Today I tried to help to one of our customers and while I preparing my answer I came to a question - may I expect to have some specific compression ratio if I set some JPEG quality value? I made a small study to figure it out.
The study started from the following question - is it possible to find out JPEG dimensions so that the result file would always have the size of 2 MB (probably at least approximately). To answer this question, we need to predict the compression ratio of the JPEG algorithm. The problem is that it varies from image to image and it is also highly depends on JPEG quality parameter. This parameter exists in almost every API which allows producing a JPEG file and as usual it varies in range [0..100].

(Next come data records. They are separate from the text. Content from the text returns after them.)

First-principles data

At the RPBE//rev-vdW-DF2 level, the reaction of adsorbed BH3 with adsorbed F to give adsorbed BH2 and adsorbed HF on Mo(110) pre-covered with 7.1 F atoms per nm² (in-plane cell area 1.12 nm²) (remark: the layer rearranges into a higher form than its reference, and a lower one may exist; an adsorbed state may be short-lived) shows a reverse activation barrier from the separately adsorbed products of 0.29 eV.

Simulation summary

Task: estimate the LDA result for trigonal H2As2ZrO6 in P-3m1.
Answer: E_f -1.7 eV/atom

Task: estimate the MACE-MPA-0 (machine-learned potential) result for orthorhombic CdHg2ZnTe4 in Pmm2.
Answer: E_f -0.3 eV/atom

Q: What does HSE06 give for tetragonal Cu5Ni in P4/mmm?
A: The E_f is 0.0 eV/atom.

Task: estimate the r2SCAN result for tetragonal CrRh2Sn in I4/mmm.
Answer: E_f -0.4 eV/atom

However the interesting question is how strong the compression ratio is dispersed? Is there some estimate value for each JPEG quality value? Usually all photos on our phones and cameras have more or less similar size (unless we play with output image size settings too much), so the common sense tells us that it makes sense to check it out.
Trying to google an answer
I decided to google a little bit and figure out if anyone already done such research. I have found a Wiki article with a comparsion of different quality settings, however it uses only one image of very small size. I was not sure if it works for a standard photos you expect your users will upload to your site from their cameras and phones.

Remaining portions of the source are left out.